Instructions for the task
Write the records out again, unchanged.

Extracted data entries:
73
Lattice="9.5516 0 0 4.7758 8.2719 0 0 0 10.3689" pbc="T T T"
Ga 4.75 4.617 0.014
Si 1.497 0.981 1.482
N 9.582 1.819 1.847
N 3.029 1.815 1.855
N 6.365 1.861 1.926
N 7.935 4.582 1.925
N 11.112 4.6 1.941
N 9.576 7.336 1.897
N 12.716 7.374 1.94
N 6.31 7.51 1.862
N 4.745 4.614 1.962
Ga 4.832 0.901 2.51
Ga 8.006 6.388 2.512
Ga 7.962 0.918 2.582
Ga 3.13 3.691 2.591
Ga 6.332 3.693 2.59
Ga 9.551 3.673 2.582
Ga 11.148 6.431 2.581
Ga 4.736 6.475 2.592
Ga 2.677 0.286 3.572
N 4.678 0.957 4.527
N 7.933 0.951 4.52
N 3.142 3.7 4.538
N 6.327 3.703 4.521
N 9.515 3.69 4.521
N 4.739 6.463 4.538
N 7.881 6.503 4.533
N 11.106 6.46 4.52
N 1.583 0.925 4.915
Ga 6.342 1.877 5.157
Ga 9.495 1.875 5.202
Ga 4.741 4.62 5.156
Ga 7.916 4.601 5.158
Ga 11.1 4.63 5.163
Ga 9.549 7.359 5.199
Ga 12.689 7.38 5.162
Ga 3.178 1.992 5.394
Ga 6.235 7.285 5.397
N 6.324 1.863 7.099
N 4.737 4.616 7.103
N 7.912 4.616 7.101
N 11.104 4.622 7.106
N 9.514 7.371 7.127
N 12.694 7.372 7.104
N 9.498 1.869 7.187
N 3.161 1.883 7.306
N 6.318 7.347 7.309
Ga 7.892 0.924 7.734
Ga 1.535 0.951 7.725
Ga 6.32 3.699 7.748
Ga 9.512 3.731 7.735
Ga 4.784 0.92 7.771
Ga 3.144 3.77 7.786
Ga 4.676 6.419 7.788
Ga 7.961 6.42 7.772
Ga 11.113 6.451 7.755
N 4.783 0.917 9.715
N 7.889 0.918 9.683
N 6.329 3.702 9.709
N 3.154 3.756 9.721
N 9.52 3.752 9.684
N 4.704 6.431 9.723
N 7.968 6.434 9.718
N 11.129 6.45 9.7
N 1.546 0.956 10.01
Ga 3.281 1.943 10.19
Ga 9.358 1.959 10.203
Ga 6.335 7.233 10.191
Ga 6.344 1.871 10.338
Ga 7.92 4.606 10.339
Ga 9.557 7.355 10.329
Ga 11.11 4.639 10.366
Ga 12.69 7.37 10.365

A periodic cell (Ga36N36Si, charge +4), relaxed in r2SCAN:
73
Lattice="9.5516 0 0 4.7758 8.2719 0 0 0 10.3689" pbc="T T T"
Ga 3.124 1.862 0.017
Ga 6.346 1.861 0.042
Ga 9.485 1.858 0.018
Ga 7.912 4.581 0.021
Ga 9.512 7.345 0.019
N 4.735 4.614 1.922
N 11.081 4.593 1.898
N 6.315 7.358 1.929
N 12.702 7.361 1.921
N 6.305 1.838 1.983
N 9.493 1.842 1.971
N 3.117 1.853 1.985
N 7.904 4.596 1.973
N 9.501 7.34 1.991
Ga 1.522 0.909 2.527
Ga 4.715 0.921 2.546
Ga 3.131 3.73 2.498
Ga 4.726 6.439 2.521
Ga 7.884 6.432 2.526
Ga 11.136 6.412 2.497
Ga 7.899 0.919 2.578
Ga 6.308 3.678 2.579
Ga 9.506 3.685 2.571
N 7.891 0.923 4.533
N 6.307 3.669 4.534
N 9.511 3.689 4.534
N 3.142 3.798 4.469
N 11.201 6.386 4.469
N 4.822 6.496 4.543
N 1.545 0.768 4.579
N 4.662 0.888 4.59
N 7.779 6.528 4.584
Ga 3.098 2.033 4.947
Ga 9.652 7.234 4.931
Si 6.232 7.313 5.06
Ga 6.314 1.843 5.194
Ga 9.456 1.849 5.177
Ga 4.763 4.608 5.175
Ga 7.89 4.561 5.18
Ga 11.085 4.596 5.185
Ga 12.71 7.389 5.177
Ga 3.282 0.077 6.265
N 6.394 7.404 6.896
N 3.131 1.801 7.093
N 6.337 1.854 7.135
N 9.472 1.862 7.111
N 4.739 4.605 7.11
N 7.91 4.565 7.112
N 11.093 4.598 7.121
N 9.467 7.374 7.107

Output
73
Lattice="9.5516 0 0 4.7758 8.2719 0 0 0 10.3689" pbc="T T T"
Ga 4.75 4.617 0.014
Si 1.497 0.981 1.482
N 9.582 1.819 1.847
N 3.029 1.815 1.855
N 6.365 1.861 1.926
N 7.935 4.582 1.925
N 11.112 4.6 1.941
N 9.576 7.336 1.897
N 12.716 7.374 1.94
N 6.31 7.51 1.862
N 4.745 4.614 1.962
Ga 4.832 0.901 2.51
Ga 8.006 6.388 2.512
Ga 7.962 0.918 2.582
Ga 3.13 3.691 2.591
Ga 6.332 3.693 2.59
Ga 9.551 3.673 2.582
Ga 11.148 6.431 2.581
Ga 4.736 6.475 2.592
Ga 2.677 0.286 3.572
N 4.678 0.957 4.527
N 7.933 0.951 4.52
N 3.142 3.7 4.538
N 6.327 3.703 4.521
N 9.515 3.69 4.521
N 4.739 6.463 4.538
N 7.881 6.503 4.533
N 11.106 6.46 4.52
N 1.583 0.925 4.915
Ga 6.342 1.877 5.157
Ga 9.495 1.875 5.202
Ga 4.741 4.62 5.156
Ga 7.916 4.601 5.158
Ga 11.1 4.63 5.163
Ga 9.549 7.359 5.199
Ga 12.689 7.38 5.162
Ga 3.178 1.992 5.394
Ga 6.235 7.285 5.397
N 6.324 1.863 7.099
N 4.737 4.616 7.103
N 7.912 4.616 7.101
N 11.104 4.622 7.106
N 9.514 7.371 7.127
N 12.694 7.372 7.104
N 9.498 1.869 7.187
N 3.161 1.883 7.306
N 6.318 7.347 7.309
Ga 7.892 0.924 7.734
Ga 1.535 0.951 7.725
Ga 6.32 3.699 7.748
Ga 9.512 3.731 7.735
Ga 4.784 0.92 7.771
Ga 3.144 3.77 7.786
Ga 4.676 6.419 7.788
Ga 7.961 6.42 7.772
Ga 11.113 6.451 7.755
N 4.783 0.917 9.715
N 7.889 0.918 9.683
N 6.329 3.702 9.709
N 3.154 3.756 9.721
N 9.52 3.752 9.684
N 4.704 6.431 9.723
N 7.968 6.434 9.718
N 11.129 6.45 9.7
N 1.546 0.956 10.01
Ga 3.281 1.943 10.19
Ga 9.358 1.959 10.203
Ga 6.335 7.233 10.191
Ga 6.344 1.871 10.338
Ga 7.92 4.606 10.339
Ga 9.557 7.355 10.329
Ga 11.11 4.639 10.366
Ga 12.69 7.37 10.365

A periodic cell (Ga36N36Si, charge +4), relaxed in r2SCAN:
73
Lattice="9.5516 0 0 4.7758 8.2719 0 0 0 10.3689" pbc="T T T"
Ga 3.124 1.862 0.017
Ga 6.346 1.861 0.042
Ga 9.485 1.858 0.018
Ga 7.912 4.581 0.021
Ga 9.512 7.345 0.019
N 4.735 4.614 1.922
N 11.081 4.593 1.898
N 6.315 7.358 1.929
N 12.702 7.361 1.921
N 6.305 1.838 1.983
N 9.493 1.842 1.971
N 3.117 1.853 1.985
N 7.904 4.596 1.973
N 9.501 7.34 1.991
Ga 1.522 0.909 2.527
Ga 4.715 0.921 2.546
Ga 3.131 3.73 2.498
Ga 4.726 6.439 2.521
Ga 7.884 6.432 2.526
Ga 11.136 6.412 2.497
Ga 7.899 0.919 2.578
Ga 6.308 3.678 2.579
Ga 9.506 3.685 2.571
N 7.891 0.923 4.533
N 6.307 3.669 4.534
N 9.511 3.689 4.534
N 3.142 3.798 4.469
N 11.201 6.386 4.469
N 4.822 6.496 4.543
N 1.545 0.768 4.579
N 4.662 0.888 4.59
N 7.779 6.528 4.584
Ga 3.098 2.033 4.947
Ga 9.652 7.234 4.931
Si 6.232 7.313 5.06
Ga 6.314 1.843 5.194
Ga 9.456 1.849 5.177
Ga 4.763 4.608 5.175
Ga 7.89 4.561 5.18
Ga 11.085 4.596 5.185
Ga 12.71 7.389 5.177
Ga 3.282 0.077 6.265
N 6.394 7.404 6.896
N 3.131 1.801 7.093
N 6.337 1.854 7.135
N 9.472 1.862 7.111
N 4.739 4.605 7.11
N 7.91 4.565 7.112
N 11.093 4.598 7.121
N 9.467 7.374 7.107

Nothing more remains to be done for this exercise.